Station Eleven – Emily St. John Mandel
The night the fatal Georgia Flu arrives in Toronto, fading movie star Arthur Leander has a heart attack on stage performing the title role in King Lear. Jeevan, a paramedic trainee, rushes to the actor’s aid but it is too late to save him. Kirsten, a young child actress in the production, watches fearful from the wings of the stage. So begins the compelling and surprising Station Eleven. An apocalyptic novel that moves back and forth in time, Station Eleven is a layered and entertaining story about what matters most before the world ends…and after.
I read the book knowing it was highly acclaimed but otherwise next to nothing about the actual plot. This caused me to have to continuously readjust my perception of the novel and what it was trying to accomplish. I think when you don’t know what it’s about, and the tone it is going to take, the experience can be a bit difficult but ultimately more rewarding for the reader.
That fateful winter night ends up being the lynchpin that the characters or the story pivot around, whether they are aware of it or not. The first few chapters focus on Jeevan as he ultimately holes up in his brother’s apartment to ride out the extremely fast moving epidemic. The structure of the book reminded me a lot of David Mitchell’s Cloud Atlas and The Bone Clocks. The book moves back and forth through time and characters slowly revealing how the main characters connect together based on their connection with Arthur and that fateful night.

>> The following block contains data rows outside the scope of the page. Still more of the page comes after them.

Simulation summary

1. ZB indium arsenide, (001) biaxial strain, ε = -2%: r²SCAN+D4 energy relative to the unstrained cell 6.005 meV/atom, mean in-plane stress, positive in tension -1.707 GPa
2. Mg₂Cd₂Zn₃O₇ (magnesium cadmium zinc oxide) (#160), (0001) biaxial strain, ε = -1.2%: PBE volume 13.4 Å³/atom
3. TiSiN2O (Cc), +2.4% biaxial strain in the (001) plane: PBEsol (remark: without LO-TO splitting) top optical phonon 916 cm-1
4. TiNbMo2 (Imm2): WC density of states within about 0.2 eV of the Fermi level 0.836 states/eV per atom
5. barium carbonate (#155): SevenNet-l3i5 (machine-learned potential) energy relative to the Pnma structure 50.80 meV/atom
6. YInGaN₃ (yttrium indium gallium nitride) (#44), keeping the YInAlN₃ lattice: PBEsol calculated smallest direct gap 0.911 eV
7. In2Ga8As5Sb5 (Cm), +1% biaxial strain in the (001) plane: PBEsol volume 27.0 Å³/atom
8. Cu₃AuCl₄ (copper gold chloride) (#139): PBE energy of formation -0.11 eV/atom
9. titanium aluminum carbide 312 MAX phase: revTPSS (remark: doubtful: the average over energy may be far from the value at the Fermi level itself, and can even change the other way) density of states within about 0.4 eV of the Fermi level 0.321 states/eV per atom
10. tin tetrachloride (#215): LDA calculated smallest direct gap 2.300 eV
11. cubic strontium titanate (#221), uniaxial strain ∥ [111]: +1.5%: rigid-ion Morse (force field) energy relative to the unstrained cell 2.516 meV/atom, uniaxial stress, positive in tension 4.440 GPa
12. ε-TiH2 (I4/mmm), +1.6% biaxial strain in the (001) plane, other dimensions held: r2SCAN density of states within about 0.2 eV of the Fermi level 0.304 states/eV per atom, mean Fermi velocity 2.995 10⁵ m/s, energy relative to the unstrained cell 3.373 meV/atom, mean in-plane stress, positive in tension 5.240 GPa
13. WTiO₄ (tungsten titanium oxide) (#65), +2% biaxial strain parallel to (010), zero out-of-plane strain: PBE density of states within about 0.2 eV of the Fermi level 0.692 states/eV per atom, energy relative to the unstrained cell 16.00 meV/atom, mean in-plane stress, positive in tension 11.34 GPa
14. TiS2 (P-3m1), +3% biaxial strain in the (0001) plane: LDA lowest optical phonon at the zone centre (negative if imaginary) 158.1 cm⁻¹
15. Li₂ScTiRh₄ intermetallic (#166): MS2 (remark: doubtful: it includes the strain energy of another functional's geometry) energy of formation -0.55 eV/atom
16. ordered BaZr₀.₅Ti₀.₅Se₃ (#25), under an applied pressure of 6 GPa: r2SCAN (remark: doubtful: the k-mesh, or the interpolation on it, may be too coarse) density of states within about 0.2 eV of the Fermi level 0.076 states/eV per atom
17. Li₂FeO₃ (lithium iron oxide) (#36), (100) biaxial strain, ε = +2%: PBEsol0 calculated smallest direct gap 3.095 eV, largest spin moment on one atom 3.322 μB
18. Sn₂PbZrO₆ (tin lead zirconium oxide) (#225): PBE (remark: doubtful: it includes the strain energy of another functional's geometry) energy of formation -1.47 eV/atom
19. C₂HfSi (#160): PBE lattice constant a 3.310 Å, lattice constant c 16.79 Å, density 7.211 g/cm³, mean distance to the nearest neighbour 1.976 Å
20. Sc₂InN₃ (scandium indium nitride) (#139): PET-OMat-S (machine-learned potential) bulk modulus 179 GPa
21. hexagonal gadolinium oxide (#164), (0001) biaxial strain, ε = +1%: PBEsol strain normal to the (0001) plane -1.199 %
22. S₂Te₂VW (#156): PBE (remark: doubtful: it includes the strain energy of another functional's geometry) energy of formation -0.47 eV/atom
23. chalcopyrite CdSiAs2 (I-42d), +4.5% biaxial strain in the (001) plane: PBE (remark: without LO-TO splitting) top optical phonon 357 cm-1
24. ordered Ta₁.₅Nb₀.₅O₅ (#25), (001) biaxial strain, ε = +0.5%: PBE lattice constant a 3.877 Å, lattice constant b 7.458 Å, lattice constant c 6.215 Å, density 7.354 g/cm³, mean distance to the nearest neighbour 1.945 Å, shortest distance from Ta to its first shell of neighbours 1.928 Å
25. 1T-tantalum diselenide (#164), (0001) biaxial strain, ε = -3%: LDA (remark: without LO-TO splitting) top optical phonon 283 cm-1
26. Mn₃O₈P₂ (#14): PBE+U lattice constant a 5.314 Å, lattice constant b 6.775 Å, lattice constant c 10.13 Å, β of the conventional cell 116.4 °; vs measured: a = 5.234, b = 6.674 Å (diffraction, on the paper's own axes)
27. Al2SiO5 (Cmcm): LDA calculated band gap 5.71 eV; vs measured: Al2SiO5 (Pnma): band gap 9.1 eV (single crystal, XPS valence edge plus core-level electron energy loss onset)
28. Ti₄Co₃Ni₅Sn₄ intermetallic (#215), keeping the V₄Co₃Ni₅Sn₄ lattice: PBE mean distance to the nearest neighbour 2.593 Å, mean distance from the Ti site to its 14 nearest neighbours 2.781 Å
29. Hf₂TiVN₄ (hafnium titanium vanadium nitride) (#99), uniaxial strain ∥ [100]: -3.6%, transverse dimensions constant: PBEsol calculated band gap 0.00 eV
30. HfTi₂V₂N₅ (hafnium titanium vanadium nitride) (#160), (0001) biaxial strain, ε = +1.6%: PBE strain normal to the (0001) plane -1.535 %
31. rocksalt niobium nitride: PBE (remark: doubtful) density of states at the Fermi level 0.435 states/eV per atom
32. SeTeW, 2D sheet, under an in-plane biaxial strain of -1%: Stillinger-Weber (force field) energy relative to the unstrained cell 2.719 meV/atom, mean in-plane stress, positive in tension -1.315 N/m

The title Station Eleven refers to an amateur comic book that Arthur’s first wife, Miranda, works on in her spare time. In the comic, Dr. Eleven and his crew are hurtling through space on a planet sized space-station, constantly in conflict with denizens of the Undersea, a resistance force that just wants to return to Earth. The metaphor of the comic perfectly parallels the new reality of life on Earth after the Georgia Flu obliterates mankind. How the survivors (about .01% of the population) cope and adjust to this new reality is the core of the book with many just wanting to return thing to how they were before and others seeing an opportunity to form new societies and rules.

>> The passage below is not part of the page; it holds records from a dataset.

Within r²SCAN+U, RuNiF₆ [R3̄] is found to have a single-axis rms displacement u_rms (Ni, 0 K) of 0.041 Å, a single-axis rms displacement u_rms (Ru, 0 K) of 0.033 Å and a single-axis rms displacement u_rms (F, 0 K) of 0.062 Å.
Zn₄TeSe₃ [R3m] was studied in HSE06 + SOC, where its undoped Seebeck coefficient α at 900 K (scattering rate ∝ DOS) equals -662 uV/K.
Within r²SCAN+U, VCaSi₂O₇ [C2] (remark: without LO-TO splitting) is found to have a highest Γ-point phonon frequency of 989 cm-1.
Holes in AgBS2 [R3c] was studied in HSE06 + SOC, where its thermopower S with 1e+18 carriers/cm³ at 600 K equals 683 uV/K, its thermopower S with 1e+19 carriers/cm³ at 600 K equals 485 uV/K, its thermopower S with 1e+20 carriers/cm³ at 600 K equals 287 uV/K and its thermopower S with 1e+21 carriers/cm³ at 600 K equals 101 uV/K.
CdCu₂SiSe₂S₂ [C2] was studied in DFT-r2SCAN, where its heat capacity per unit mass at constant volume and 298 K equals 0.371 J/(g K).
Sn2Nb2O7 [C2/m] was studied in DFT-r2SCAN, where its position of the strongest Raman peak equals 763 cm-1, its Raman peak area percent (strongest line) equals 49, its scattering efficiency of the most intense Raman band equals 3000 ×10⁻⁹ per cm per sr, its total Raman efficiency S_tot equals 6100 ×10⁻⁹ per cm per sr and its isotropic average of the electronic dielectric tensor equals 5.75.
AlCl3 [C2/m] (at 300 K) was studied in r²SCAN+rVV10, where its median phonon group velocity (heat-carrying modes, minimum-κ direction) equals 1.7 km/s and its median lifetime of the phonons responsible for heat conduction along the hardest heat-flow direction equals 14 ps.
Positive charge carriers (holes) in SnAg₂BaS₄ [I222] was studied in r²SCAN + SOC (remark: The undoped crystal's own electrons and holes change the coefficient by 10 μV/K or more up to 10¹⁸ per cm³ at 900 K, and the second set's often at heavier doping and lower temperature too. Those values hang on the gap, and on giving electrons and holes the same relaxation time. r2SCAN usually makes a gap too narrow. HSE06 gives these bands a gap of 1.38 eV), where its thermopower S with 1e+18 carriers/cm³ at 300 K equals 405 uV/K, its thermopower S with 1e+19 carriers/cm³ at 300 K equals 214 uV/K and its thermopower S with 1e+20 carriers/cm³ at 300 K equals 70 uV/K.
Gd₂Si₂O₇ [P1̄] was studied in r²SCAN and HSE06, where its ε(0) equals 13.4.
PtCuBiS₃ [P2₁2₁2₁] was studied in DFT-r2SCAN, where its elastic constant C11 equals 81.0 GPa, its elastic constant C12 equals 51.9 GPa, its elastic constant C13 equals 65.4 GPa, its elastic constant C22 equals 109 GPa, its elastic constant C23 equals 60.5 GPa and its elastic constant C33 equals 115 GPa.
Within r²SCAN+U, GaFeMgO₄ [Imma] is found to have an average second-order on-site IFC of Mg atoms of 195 N/m, an average second-order on-site IFC of Fe atoms of 267 N/m, an average second-order on-site IFC of Ga atoms of 269 N/m and an average second-order on-site IFC of O atoms of 214 N/m.
Within DFT-r2SCAN, CuBaF₄ [Cmc2₁] (calculated at 300 K) is found to have a phonon frequency below which 50% of the heat is carried for a grain size of 100 nm of 50 cm-1 and a phonon frequency below which 90% of the heat is carried for a grain size of 100 nm of 274 cm-1.
Within DFT-r2SCAN, Pd₂TbGe₂ [I4/mmm] is found to have a percent expansion of the a axis for 1% volume expansion of 0.41 and an axial strain εc (%) at a volume strain of 1% of 0.18.
Within HSE06 + SOC, n-type conduction in La₆Ge₃S₁₄ [P3] is found to have a thermopower S with 1e+18 carriers/cm³ at 900 K of -642 uV/K, a thermopower S with 1e+19 carriers/cm³ at 900 K of -444 uV/K, a thermopower S with 1e+20 carriers/cm³ at 900 K of -248 uV/K and a thermopower S with 1e+21 carriers/cm³ at 900 K of -80 uV/K.
N-type conduction in Sr₃P₄ [Fdd2] was studied in r²SCAN + SOC (remark: The undoped crystal's own electrons and holes change the coefficient by 10 μV/K or more up to 10¹⁸ per cm³ at 900 K, and the second set's often at heavier doping and lower temperature too. Those values hang on the gap, and on giving electrons and holes the same relaxation time. r2SCAN usually makes a gap too narrow. HSE06 gives these bands a gap of 1.49 eV), where its thermopower S with 1e+18 carriers/cm³ at 600 K equals -633 uV/K, its thermopower S with 1e+19 carriers/cm³ at 600 K equals -436 uV/K, its thermopower S with 1e+20 carriers/cm³ at 600 K equals -250 uV/K and its thermopower S with 1e+21 carriers/cm³ at 600 K equals -92 uV/K.
PbSb2O6-type SrSb2O6 [P-31m] (at 600 K) was studied in DFT-r2SCAN, where its a-axis lattice thermal conductivity of a single 100 nm grain equals 5.0 W m-1 K-1, its intragranular κ_lat along the b axis (grain size 100 nm) equals 5.0 W m-1 K-1 and its intragranular κ_lat along the c axis (grain size 100 nm) equals 1.9 W m-1 K-1.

At less than 350 pages Station Eleven is a short book. The sacrifice that the short length demands is that I didn’t connect on an emotional level the way I thought I would. I cared about what was going on and worried who would survive but when the book reveals the identity of the story’s sorta bad guy, I just went “Well, yeah.” I didn’t care. Some of this is attributed to the way Emily St. John Mandel presents the narrative. While reading I felt like there was a journalistic barrier up between writer and reader and the writing came off as somewhat cold. Well written and evocative, but a bit cold nonetheless.
In Station Eleven, St. John Mandel has a lot to say about the world we live in now and its emphasis on technology and experiences rather than making human connections. The twisting narrative through time and location works well keeping the reader interested and the read is a fast one. If you like apocalyptic stories but are looking for more philosophical insight than the norm you should really enjoy Station Eleven.